Flash Flooding Safety: St. Louis Areas Where Flash Floods Strike Fast


A "high water" sign and "road closed" sign indicate to drivers that flash flooding safety tips should be followed. The road is completely flooded.

St. Louis is home to many major rivers, including the large confluence of the Missouri and Mississippi Rivers. Our proximity to these large bodies of water also increase our region’s risk for flash flooding and other major floods, especially within the last 10 years. As a city with many rivers, we wanted to provide awareness of our high risk flood areas and additional flash flooding safety ahead of our rainiest months of the year.  

Understanding Flood Zones 

Flash floods can happen any time there is a heavy onslaught of rain near a small or large body of water. In Missouri, we have faced serious seasonal and flash flooding in the last decade including the Great Flood of 1993, the Meramec River flooding of 2015 and the flash flood event of 2022. Many of these extreme flooding events occurred in areas that are notorious flood zones, leading to drivers getting caught on the roads while driving cars in water.

Flood zones are geographical areas delineated by the Federal Emergency Management Agency (FEMA) for their risks of flooding. Each zone is categorized from most at risk for flooding (Zone AE) to low risk (Zone X). St. Louis hosts a wide range of flood risk zones due to its major rivers such as the Mississippi River to its smaller creeks such as Mattese Creek, River Des Peres and Deer Creek in St. Louis County and the City of St. Louis. 

Whether you are at home or out on the roads, pay attention to flood alerts, understand what to do for flash flooding safety and know your zone by viewing our local flood zone map

High Risk Flooding Areas in St. Louis City & County

Over the past 10 years, these driving areas have experienced higher flooding risks. These highways, roads and streets include, but are not limited to: 

  • The Intersection of Highway 141 and Interstate 44. During the 2015 flood, the lower areas of the roads were inaccessible due to being located on a Meramec River floodway. The redesign of the intersection ramps has helped alleviate the potential for flooded roadways, but it is important to still be cautious if heavy rains produce flash flooding in this area. 
  • North and South Broadway. This major St. Louis roadway is banked near the Mississippi River. During flash flooding and seasonal floods, this area often experiences higher risk from the confluence of the Missouri and Mississippi Rivers all the way down to Jefferson Barracks.  
  • Interstate 55 South into Arnold. This area is another large floodway of the Meramec River and it spans both St. Louis County and Jefferson County. 
  • The City of Fenton, Missouri. This city is known for its beautiful parks, but it also lies on a large floodway for the Meramec River. Its city center located just east of Highway 141 often faces flash floods. 
  • Highway 370 & Page Avenue. This area is on the banks of the Missouri River before it meets the Mississippi River. This area does not have many homes, but those commuting across Highway 370 or Page Avenue into St. Charles County may need to be prepared to act and use flash flooding safety measures to get home safely.
  • Maplewood, Brentwood and Warson Woods. Deer Creek is a stream off the River Des Peres that often floods when rain falls rapidly in the area. The creek often floods at the intersection of Manchester Rd. and S. Hanley Rd., along S. Mcknight Rd. and along Litzsinger Rd. near Old Warson Country Club. 
  • River Des Peres Drainage Canal. Situated in South St. Louis City and County, the River Des Peres can flood onto roads that wind around its path. These areas include Weber Rd, Germania St., River City Blvd., River Des Peres Blvd. and more. 
  • Gravois Creek. Spanning areas such as Grant’s Farm and the Affton, Green Park and Bella Vista neighborhoods, Gravois Creek is a smaller high risk flood zone, but can impact major roads such as Gravois Rd., Union Rd, and Reavis Barracks Rd. 

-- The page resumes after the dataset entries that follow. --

When Sc₃RhCu₂Al₃ in P6̄2m, no. 189 is calculated with GGA-PBEsol, the mean density of states in a window of roughly ±0.2 eV centred on EF is 0.827 states/eV per atom.

We ran r²SCAN+SOC on ordered Sr₀.₂Ca₀.₈Ag in P4/mmm, no. 123 (+1% biaxial strain in the (001) plane) and found that its mean density of states in a window of roughly ±0.2 eV centred on EF is 0.679 states/eV per atom.

We ran LDA on Zr₃NbCN₂ in Imm2, no. 44 and found that its mean density of states in a window of roughly ±0.2 eV centred on EF is 0.469 states/eV per atom.

When CaCuO2 in Cmmm (at 12 GPa) is calculated with vdW-DF2, the mean density of states in a window of roughly ±0.2 eV centred on EF is 0.267 states/eV per atom.

When Ag2Cd2InGa in Pm (+3.6% biaxial strain in the (001) plane, other dimensions held) is calculated with SCAN+rVV10, the mean density of states in a window of roughly ±0.2 eV centred on EF is 0.314 states/eV per atom.

We ran LDA on Al₄N₃Sb in P4̄m2, no. 115 and found that its mean density of states in a window of roughly ±0.2 eV centred on EF is 0.319 states/eV per atom.

We ran LDA on Mg₄La₂PtCd in Amm2, no. 38 and found that its mean density of states in a window of roughly ±0.2 eV centred on EF is 0.635 states/eV per atom.

When ordered Sn₂CTe₀.₅Se₀.₅ in P6̄m2, no. 187 (at 3 GPa) is calculated with PBEsol+D3(BJ), the mean density of states in a window of roughly ±0.2 eV centred on EF is 0.382 states/eV per atom.

When Al4N2AsSb in P3m1 (at 10 GPa) is calculated with GGA-PBEsol, the mean density of states in a window of roughly ±0.2 eV centred on EF is 0.254 states/eV per atom.

We ran WC on Fe2Si in P-62m (at 3 GPa) and found that its mean density of states in a window of roughly ±0.2 eV centred on EF is 0.776 states/eV per atom, its spin polarization P close to the Fermi level is -35.99 % and its maximum atom-resolved spin moment is 2.049 μB.

When Mg₂Pt₄B in Cmmm, no. 65 (-2% biaxial strain in the (001) plane) is calculated with r²SCAN, the mean density of states in a window of roughly ±0.2 eV centred on EF is 0.281 states/eV per atom, the energy difference ΔE with respect to the unstrained lattice is 14.51 meV atom⁻¹ and the average in-plane stress (σxx + σyy)/2 (tensile > 0) is -8.129 GPa.

We ran GGA-PBEsol on ScAgNiGa in P63mc and found that its mean density of states in a window of roughly ±0.2 eV centred on EF is 0.561 states/eV per atom.

When Nb6GeSb in Pm-3 is calculated with optB88-vdW (remark: doubtful: the average over energy may be far from the value at the Fermi level itself, and can even change the other way), the mean density of states in a window of roughly ±0.2 eV centred on EF is 1.224 states/eV per atom.

We ran LDA on ScHfNi₄Al₂ in P6̄m2, no. 187 and found that its mean density of states in a window of roughly ±0.2 eV centred on EF is 0.725 states/eV per atom.

When hexagonal yttrium disilicide (+1% uniaxial strain along [0001]) is calculated with r²SCAN, the mean density of states in a window of roughly ±0.2 eV centred on EF is 0.550 states/eV per atom, the average Fermi velocity is 7.403 10⁵ m/s, the energy difference ΔE with respect to the unstrained lattice is 0.758 meV atom⁻¹ and the uniaxial normal stress (compression negative) is 1.224 GPa.

We ran r²SCAN on Mn₂Fe₅Pt in P4mm, no. 99 (remark: doubtful: the cell isn't fully relaxed) and found that its mean density of states in a window of roughly ±0.2 eV centred on EF is 0.840 states/eV per atom, its spin polarization P close to the Fermi level is -40.20 % and its maximum atom-resolved spin moment is 3.680 μB.

When Cr₂AsTe₆ in P3̄1m, no. 162 is calculated with r²SCAN+rVV10, the mean density of states in a window of roughly ±0.2 eV centred on EF is 0.549 states/eV per atom, the spin polarization P close to the Fermi level is -3.25 % and the maximum atom-resolved spin moment is 3.046 μB.

When Pd₃Ag₂Sn in Cmmm, no. 65 is calculated with HSE, the mean density of states in a window of roughly ±0.2 eV centred on EF is 0.225 states/eV per atom.

We ran EV93 on SnGe in C2/m (-0.8% biaxial strain in the (001) plane) and found that its mean density of states in a window of roughly ±0.2 eV centred on EF is 0.009 states/eV per atom.

When KErO₂ in R3̄m, no. 166 is calculated with GGA-PBEsol (remark: doubtful: the run may have ended in a false, metastable or unconverged electronic or spin state), the mean density of states in a window of roughly ±0.2 eV centred on EF is 1.424 states/eV per atom, the average Fermi velocity is 0.483 10⁵ m/s and the spin polarization P close to the Fermi level is -100 %.

We ran r²SCAN+SOC on A15 wolfram and found that its mean density of states in a window of roughly ±0.2 eV centred on EF is 0.329 states/eV per atom.

When LuC₂ (lutetium dicarbide) in C2/c, no. 15 (on the lattice of GdC2) is calculated with HSE, the mean density of states in a window of roughly ±0.2 eV centred on EF is 0.237 states/eV per atom.

We ran PBEsol+U+SOC on YPdAs₂ in P4/nmm, no. 129 and found that its mean density of states in a window of roughly ±0.2 eV centred on EF is 0.733 states/eV per atom.

We ran optB88-vdW on SrAg₂Si₂ in I4/mmm, no. 139 (+2% biaxial strain in the (001) plane, other dimensions held) and found that its mean density of states in a window of roughly ±0.2 eV centred on EF is 0.316 states/eV per atom, its energy difference ΔE with respect to the unstrained lattice is 7.472 meV atom⁻¹ and its average in-plane stress (σxx + σyy)/2 (tensile > 0) is 2.738 GPa.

Computed values

PET-OMat-S (machine-learned potential) run on Pb3CGe2 (space group I-4m2) finished: lowest zone-center optical phonon frequency (negative if imaginary) = 30.12 cm⁻¹
PET-OMat-S (machine-learned potential) run on tetragonal ordered Ta0.5Nb0.5Co3 (space group P4/mmm) finished: lowest zone-center optical phonon frequency (negative if imaginary) = 130.2 cm⁻¹
Tersoff (force field) run on hexagonal ordered Si0.5Ge0.5 (space group P-6m2), +1.6% uniaxial strain along [11-20] finished: lowest zone-center optical phonon frequency (negative if imaginary) = 83.13 cm⁻¹
PET-MAD-S 1.6 (machine-learned potential) run on orthorhombic ordered Ge0.5Si0.5O2 (space group Cmmm), +3% uniaxial strain along [010] finished: lowest zone-center optical phonon frequency (negative if imaginary) = 198.6 cm⁻¹
GGA-PBEsol run on rhombohedral ordered Cd0.5Zn0.5S (space group R3m), -1.5% biaxial strain in the (10-10) plane, other dimensions held finished: lowest zone-center optical phonon frequency (negative if imaginary) = 46.40 cm⁻¹
GGA-PBEsol run on tetragonal MgZn2O3 (space group I-4m2) finished: lowest zone-center optical phonon frequency (negative if imaginary) = 113.0 cm⁻¹, one-third of the trace of the high-frequency dielectric tensor = 4.221, isotropically averaged refractive index n(λ → ∞) = 2.055
GGA-PBE run on ZrTaC2 (space group P4/mmm) finished: lowest zone-center optical phonon frequency (negative if imaginary) = 190.6 cm⁻¹
PBE+D3(BJ) run on trigonal ordered ZrS0.5Se1.5 (space group P3m1) finished: lowest zone-center optical phonon frequency (negative if imaginary) = 29.82 cm⁻¹
PET-MAD-S 1.6 (machine-learned potential) run on rhombohedral Pb3Sn2S2Se3 (space group R-3m) finished: lowest zone-center optical phonon frequency (negative if imaginary) = 11.01 cm⁻¹
MACE-MPA-0+D3(BJ) (machine-learned potential) run on tetragonal LiAgO (space group I4/mmm) finished: lowest zone-center optical phonon frequency (negative if imaginary) = 71.06 cm⁻¹
GGA-PBE run on orthorhombic AlSb (aluminum antimonide) (space group Cmcm), +1.5% uniaxial strain along [010] finished: lowest zone-center optical phonon frequency (negative if imaginary) = 66.18 cm⁻¹
GGA-PBEsol run on monoclinic MgCd2ZnS4 (space group Pm), +2.4% biaxial strain in the (001) plane, other dimensions held finished: lowest zone-center optical phonon frequency (negative if imaginary) = 48.40 cm⁻¹, one-third of the trace of the high-frequency dielectric tensor = 5.608, isotropically averaged refractive index n(λ → ∞) = 2.368
PBE+D3(BJ) run on rocksalt lanthanum arsenide, -2.4% biaxial strain in the (001) plane finished: lowest zone-center optical phonon frequency (negative if imaginary) = 120.4 cm⁻¹
GGA-PBEsol run on NiZnGa2 (space group P-3m1) finished: lowest zone-center optical phonon frequency (negative if imaginary) = 123.4 cm⁻¹
r2SCAN meta-GGA run on AgCuAl (space group P3m1) finished: lowest zone-center optical phonon frequency (negative if imaginary) = 79.18 cm⁻¹
PET-MAD-S 1.6 (machine-learned potential) run on orthorhombic Nb2F (space group Fmmm) finished: lowest zone-center optical phonon frequency (negative if imaginary) = 138.9 cm⁻¹
GGA-PBEsol run on cubic In2O (indium suboxide) (space group Pn-3m) finished: lowest zone-center optical phonon frequency (negative if imaginary) = -86.79 cm⁻¹
MACE-MPA-0 (machine-learned potential) run on monoclinic ordered Mg0.75Hg0.25O (space group Cm) finished: lowest zone-center optical phonon frequency (negative if imaginary) = 30.90 cm⁻¹
r2SCAN meta-GGA run on monoclinic La2ScYO6 (space group P2_1/c) finished: lowest zone-center optical phonon frequency (negative if imaginary) = 86.81 cm⁻¹
MACE-MPA-0 (machine-learned potential) run on tetragonal Na2Ga (space group I4/mcm) finished: lowest zone-center optical phonon frequency (negative if imaginary) = 68.20 cm⁻¹
GGA-PBE run on orthorhombic AlGa2PAs2 (space group Imm2) finished: lowest zone-center optical phonon frequency (negative if imaginary) = 77.16 cm⁻¹
MACE-MPA-0 (machine-learned potential) run on rhombohedral TaZrSi2 (space group R-3m), +2% biaxial strain in the (0001) plane finished: lowest zone-center optical phonon frequency (negative if imaginary) = 133.3 cm⁻¹
PET-OMat-S (machine-learned potential) run on monoclinic ordered Sn0.25Ge0.375Si0.375 (space group Pm) finished: lowest zone-center optical phonon frequency (negative if imaginary) = 31.70 cm⁻¹
MACE-MPA-0 (machine-learned potential) run on trigonal Ag2HgTiO4 (space group P-3m1) finished: lowest zone-center optical phonon frequency (negative if imaginary) = 15.19 cm⁻¹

Essential St. Louis Flash Flood Safety Tips

In the event of a flash flood occurring in an area where you frequently drive, we encourage you to keep in mind these flash flood safety tips. 

  1. Pay attention to flash flood alerts. Listen to your radio, adhere to national alerts via your cell phone or take note of local weather advisories if you have to travel in a flood zone area. 
  2. Avoid Floodways. If you know you are going to need to cross a floodway such as some of the areas listed above, plan accordingly before driving and remember to never force yourself to drive your car in water. 
  3. Turn Around. If areas are barricaded by law enforcement, they are there for a reason regardless if water is present or not. Do not go past barriers or attempt to drive through water that seems shallow. We advise you to turn around rather than drive through water. 
  4. Evacuate Immediately. If you are caught in rising water while driving, evacuate your car immediately rather than attempting to drive your car in water. 

Stay Safe with MHM’s Flash Flood Safety Tips this Season

Flash floods are often unexpected and extremely unpredictable. As we go into this year’s season of increased risk for flooding, we hope you will keep in mind these flooding zones and prepare with these flash flood safety tips if you get stuck while driving.